━━ Source extract

Sister Bear Designs is truly a family business, with both of Sawdo’s boys beading peyote-stitched lanyards, the eldest sister doing beaded embroidery, and the youngest sister also making peyote-stitched lanyards as well as ribbon skirts, and a niece doing jingle cone earrings. Sawdo makes a bit of everything, from brick stitch and some of the longer earrings, to quill work, leather work, and ribbon skirts.
SEASONAL FASHION, LOCAL HIDES
A lot of the jewelry the family makes is inspired by the seasons. “We bead what we see, so in the fall time there’s a lot more oranges, whereas in the summertime we may bead strawberry leaves, so the time of year really guides what we make and how we make it.”
“We grew up in Thunder Bay, where it wasn't a place to be proud of being Indian,” she says. “I kind of grew up [with the mentality of] ‘Hide it if you can’ and we didn't want that for our children, so this is our way of reclaiming and being proud of it.”
So proud of it, in fact, that Sawdo tans the hides that are part of the leatherwork in her backyard. A lot of family members hunt and trap, and they’ve offered Sawdo hides – she usually gets a couple of moose and about four or five deer hides a year – and applies the lessons of leather tanning that she learned from her trapper grandfather.
SUPPORTING FOOD SOVEREIGNTY
The family business also includes teaching the younger generation some of the skills the sisters have – how to bead and tan the hide – as well as a new focus on more traditional and healthy foods.
Sawdo is learning how to collect wild rice, process it, and cook with it, and aims to sell popped wild rice and dried berries as a healthy snack, and if they can’t cook it themselves, supports other Indigenous businesses by selling dried bison pemmican that comes from Alberta, and birch water from a community up north.
“We really would like to support Indigenous food sovereignty and we have a lot of communities here who are establishing their own reclaiming their food systems,” she says. “We'd like to be able to offer space for Indigenous communities to sell their foods.”
A POSITIVE IMPACT ON THE COMMUNITY
In addition to a physical space, Sister Bear Designs has an online shop to foster sales across Canada. Their website will be updated with more videos showing how they created the item you’re purchasing, and include family members modelling the pieces. Sawdo is looking forward to the site being more interactive, because each piece has a story.
The family business has made a huge impact on not just their lives, but in the community as well. Every purchase made through Sister Bear Designs supports four different households and has put family members through school. Sawdo believes that by having space in Thunder Bay as Anishinaabe people, they are affecting change by having conversations with people, even the hard ones.
“We get a lot of people asking us questions that they're normally scared to ask, especially since the 215 and the recovery of our children across the country,” she says. “How does that make you feel? How does that make you feel about the church? And it's very hard to answer sometimes, but we do because I know non-Indigenous people need a safe space to ask questions. But if we don't participate and have patience and kindness, then things will never change.”

━━━━

→ What to do:
Using the text about Sister Bear Designs, answer these briefly.
(a) Which family member makes jingle cone earrings?
(b) From whom did Sawdo learn the lessons of leather tanning?
(c) How many households does every purchase support?

━━ Data

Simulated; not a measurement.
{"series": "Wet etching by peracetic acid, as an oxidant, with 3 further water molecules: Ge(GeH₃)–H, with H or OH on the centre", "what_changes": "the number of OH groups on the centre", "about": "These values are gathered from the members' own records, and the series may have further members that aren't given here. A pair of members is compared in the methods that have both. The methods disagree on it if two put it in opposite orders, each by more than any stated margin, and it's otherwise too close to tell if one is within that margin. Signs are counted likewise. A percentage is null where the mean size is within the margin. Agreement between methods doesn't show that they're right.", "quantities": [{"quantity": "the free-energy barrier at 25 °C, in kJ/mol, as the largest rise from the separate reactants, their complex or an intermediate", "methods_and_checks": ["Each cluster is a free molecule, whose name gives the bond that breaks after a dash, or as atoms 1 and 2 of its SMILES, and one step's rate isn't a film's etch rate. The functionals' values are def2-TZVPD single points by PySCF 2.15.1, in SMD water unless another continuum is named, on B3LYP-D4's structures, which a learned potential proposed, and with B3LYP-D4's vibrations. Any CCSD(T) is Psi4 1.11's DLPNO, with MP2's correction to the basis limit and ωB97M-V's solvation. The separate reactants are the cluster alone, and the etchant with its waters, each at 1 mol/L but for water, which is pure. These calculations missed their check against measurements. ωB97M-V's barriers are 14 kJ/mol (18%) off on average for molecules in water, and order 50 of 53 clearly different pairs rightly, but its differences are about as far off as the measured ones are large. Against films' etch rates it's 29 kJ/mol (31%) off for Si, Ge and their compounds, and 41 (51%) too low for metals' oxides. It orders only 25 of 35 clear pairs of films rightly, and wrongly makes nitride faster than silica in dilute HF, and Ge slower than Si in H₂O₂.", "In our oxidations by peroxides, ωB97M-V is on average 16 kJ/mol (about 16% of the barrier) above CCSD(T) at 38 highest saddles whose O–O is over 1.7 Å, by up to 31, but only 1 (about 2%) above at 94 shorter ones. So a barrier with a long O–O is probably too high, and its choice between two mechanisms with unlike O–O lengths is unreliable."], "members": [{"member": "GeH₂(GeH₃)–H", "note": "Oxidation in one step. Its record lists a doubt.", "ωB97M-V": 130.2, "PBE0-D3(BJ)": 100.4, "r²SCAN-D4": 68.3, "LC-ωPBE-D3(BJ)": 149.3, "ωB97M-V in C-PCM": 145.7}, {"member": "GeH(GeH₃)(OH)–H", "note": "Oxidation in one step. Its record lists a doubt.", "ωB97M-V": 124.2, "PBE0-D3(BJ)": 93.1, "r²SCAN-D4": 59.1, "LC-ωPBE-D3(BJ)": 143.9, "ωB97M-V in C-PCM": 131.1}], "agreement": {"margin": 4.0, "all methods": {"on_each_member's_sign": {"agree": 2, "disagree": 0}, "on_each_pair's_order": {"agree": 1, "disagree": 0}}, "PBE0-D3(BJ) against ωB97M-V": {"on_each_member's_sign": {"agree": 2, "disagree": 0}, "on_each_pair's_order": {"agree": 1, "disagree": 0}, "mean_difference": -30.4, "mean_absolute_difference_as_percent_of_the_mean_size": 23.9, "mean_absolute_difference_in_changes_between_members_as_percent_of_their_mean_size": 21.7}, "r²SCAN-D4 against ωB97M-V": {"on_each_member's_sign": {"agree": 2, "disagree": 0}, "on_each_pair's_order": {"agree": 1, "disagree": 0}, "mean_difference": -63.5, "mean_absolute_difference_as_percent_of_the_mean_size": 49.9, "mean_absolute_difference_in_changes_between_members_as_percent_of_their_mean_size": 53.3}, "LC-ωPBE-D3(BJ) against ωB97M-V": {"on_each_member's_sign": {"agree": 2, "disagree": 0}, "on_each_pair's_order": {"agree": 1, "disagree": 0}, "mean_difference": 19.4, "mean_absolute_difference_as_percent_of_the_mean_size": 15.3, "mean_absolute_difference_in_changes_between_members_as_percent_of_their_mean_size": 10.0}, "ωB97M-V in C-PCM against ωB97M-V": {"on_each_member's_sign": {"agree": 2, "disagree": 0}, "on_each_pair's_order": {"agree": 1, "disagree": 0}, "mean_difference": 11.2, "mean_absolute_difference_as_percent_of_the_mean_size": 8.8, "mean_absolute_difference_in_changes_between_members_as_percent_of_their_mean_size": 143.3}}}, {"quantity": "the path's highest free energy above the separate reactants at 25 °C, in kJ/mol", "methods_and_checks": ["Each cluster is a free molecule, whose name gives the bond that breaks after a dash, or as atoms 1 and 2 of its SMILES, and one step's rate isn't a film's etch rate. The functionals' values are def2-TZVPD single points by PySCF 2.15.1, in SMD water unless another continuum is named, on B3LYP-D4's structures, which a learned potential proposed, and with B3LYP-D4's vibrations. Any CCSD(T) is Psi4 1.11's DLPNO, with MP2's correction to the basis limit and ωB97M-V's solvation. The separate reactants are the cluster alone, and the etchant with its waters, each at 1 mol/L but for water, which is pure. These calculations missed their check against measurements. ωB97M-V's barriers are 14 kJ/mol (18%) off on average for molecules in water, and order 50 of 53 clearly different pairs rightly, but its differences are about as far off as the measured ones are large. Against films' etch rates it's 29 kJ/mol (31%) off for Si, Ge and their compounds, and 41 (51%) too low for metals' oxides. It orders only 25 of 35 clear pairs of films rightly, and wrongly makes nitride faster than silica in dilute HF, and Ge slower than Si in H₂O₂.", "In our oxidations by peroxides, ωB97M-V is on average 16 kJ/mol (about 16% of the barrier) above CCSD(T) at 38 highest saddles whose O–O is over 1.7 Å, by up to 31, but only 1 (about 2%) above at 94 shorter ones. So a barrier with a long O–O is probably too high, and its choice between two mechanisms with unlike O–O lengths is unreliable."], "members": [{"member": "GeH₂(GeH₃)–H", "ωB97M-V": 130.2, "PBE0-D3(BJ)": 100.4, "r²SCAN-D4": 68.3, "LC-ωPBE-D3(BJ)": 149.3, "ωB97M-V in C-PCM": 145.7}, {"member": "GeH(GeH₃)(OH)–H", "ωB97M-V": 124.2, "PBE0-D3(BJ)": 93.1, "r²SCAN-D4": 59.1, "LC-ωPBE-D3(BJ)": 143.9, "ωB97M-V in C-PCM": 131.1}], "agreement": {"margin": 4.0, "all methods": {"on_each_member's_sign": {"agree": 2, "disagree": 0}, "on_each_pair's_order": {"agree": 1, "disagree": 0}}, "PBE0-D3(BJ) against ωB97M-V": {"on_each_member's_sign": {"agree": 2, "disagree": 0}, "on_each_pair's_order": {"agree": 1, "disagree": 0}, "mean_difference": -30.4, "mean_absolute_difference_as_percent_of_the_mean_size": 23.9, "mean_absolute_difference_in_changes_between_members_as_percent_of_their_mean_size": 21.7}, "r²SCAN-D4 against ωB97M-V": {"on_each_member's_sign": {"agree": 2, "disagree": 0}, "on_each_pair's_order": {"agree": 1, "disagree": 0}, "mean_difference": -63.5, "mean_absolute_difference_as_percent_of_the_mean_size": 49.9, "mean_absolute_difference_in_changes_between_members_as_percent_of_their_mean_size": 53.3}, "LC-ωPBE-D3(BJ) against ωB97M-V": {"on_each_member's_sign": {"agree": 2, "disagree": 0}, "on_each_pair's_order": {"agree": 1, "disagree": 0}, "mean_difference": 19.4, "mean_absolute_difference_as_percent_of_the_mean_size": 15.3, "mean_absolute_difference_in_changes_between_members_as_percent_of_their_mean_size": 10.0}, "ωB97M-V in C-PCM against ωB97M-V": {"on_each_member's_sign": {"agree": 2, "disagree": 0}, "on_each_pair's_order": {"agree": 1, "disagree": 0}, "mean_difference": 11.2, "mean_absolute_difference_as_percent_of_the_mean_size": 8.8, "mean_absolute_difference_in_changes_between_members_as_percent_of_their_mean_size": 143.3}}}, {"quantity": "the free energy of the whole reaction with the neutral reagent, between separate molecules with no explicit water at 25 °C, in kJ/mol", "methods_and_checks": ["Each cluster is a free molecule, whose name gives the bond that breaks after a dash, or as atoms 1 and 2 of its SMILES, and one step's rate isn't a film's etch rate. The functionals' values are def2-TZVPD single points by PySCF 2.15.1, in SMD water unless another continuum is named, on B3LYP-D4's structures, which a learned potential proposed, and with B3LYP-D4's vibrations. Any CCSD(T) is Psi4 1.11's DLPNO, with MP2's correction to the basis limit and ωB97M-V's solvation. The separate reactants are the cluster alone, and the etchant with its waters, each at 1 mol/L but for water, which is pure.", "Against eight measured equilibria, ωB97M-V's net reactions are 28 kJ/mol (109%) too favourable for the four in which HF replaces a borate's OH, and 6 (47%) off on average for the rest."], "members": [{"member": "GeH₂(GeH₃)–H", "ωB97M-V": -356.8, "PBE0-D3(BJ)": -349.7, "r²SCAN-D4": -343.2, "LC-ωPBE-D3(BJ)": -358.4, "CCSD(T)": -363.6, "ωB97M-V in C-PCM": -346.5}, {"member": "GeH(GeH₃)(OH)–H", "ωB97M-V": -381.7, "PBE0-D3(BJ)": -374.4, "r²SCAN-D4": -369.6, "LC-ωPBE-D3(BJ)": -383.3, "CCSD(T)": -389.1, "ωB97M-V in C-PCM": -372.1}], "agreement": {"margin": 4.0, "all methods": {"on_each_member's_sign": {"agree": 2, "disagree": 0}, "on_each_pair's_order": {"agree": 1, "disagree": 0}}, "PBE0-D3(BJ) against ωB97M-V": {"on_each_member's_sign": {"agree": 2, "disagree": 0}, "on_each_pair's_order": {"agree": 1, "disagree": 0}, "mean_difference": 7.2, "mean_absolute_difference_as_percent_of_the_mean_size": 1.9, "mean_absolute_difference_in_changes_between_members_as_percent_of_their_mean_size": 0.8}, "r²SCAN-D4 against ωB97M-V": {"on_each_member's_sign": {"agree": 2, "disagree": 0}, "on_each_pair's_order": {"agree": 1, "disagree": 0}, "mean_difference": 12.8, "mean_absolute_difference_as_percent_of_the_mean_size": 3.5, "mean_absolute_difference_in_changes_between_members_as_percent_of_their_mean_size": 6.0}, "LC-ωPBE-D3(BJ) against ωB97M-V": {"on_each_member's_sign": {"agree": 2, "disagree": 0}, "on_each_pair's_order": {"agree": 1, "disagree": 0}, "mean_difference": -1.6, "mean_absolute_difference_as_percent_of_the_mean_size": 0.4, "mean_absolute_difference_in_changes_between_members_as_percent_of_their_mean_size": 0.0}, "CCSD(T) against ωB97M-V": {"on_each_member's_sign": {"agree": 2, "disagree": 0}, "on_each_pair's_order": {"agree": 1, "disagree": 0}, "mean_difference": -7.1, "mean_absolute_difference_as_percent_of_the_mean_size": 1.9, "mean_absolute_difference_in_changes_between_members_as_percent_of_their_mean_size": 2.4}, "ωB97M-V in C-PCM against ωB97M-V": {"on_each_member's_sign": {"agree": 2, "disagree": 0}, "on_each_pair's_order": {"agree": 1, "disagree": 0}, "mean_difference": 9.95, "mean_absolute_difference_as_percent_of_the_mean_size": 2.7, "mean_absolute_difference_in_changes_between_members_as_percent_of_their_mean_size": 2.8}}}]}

━━━━

→ Response box:
(a) A niece
(b) Her trapper grandfather
(c) Four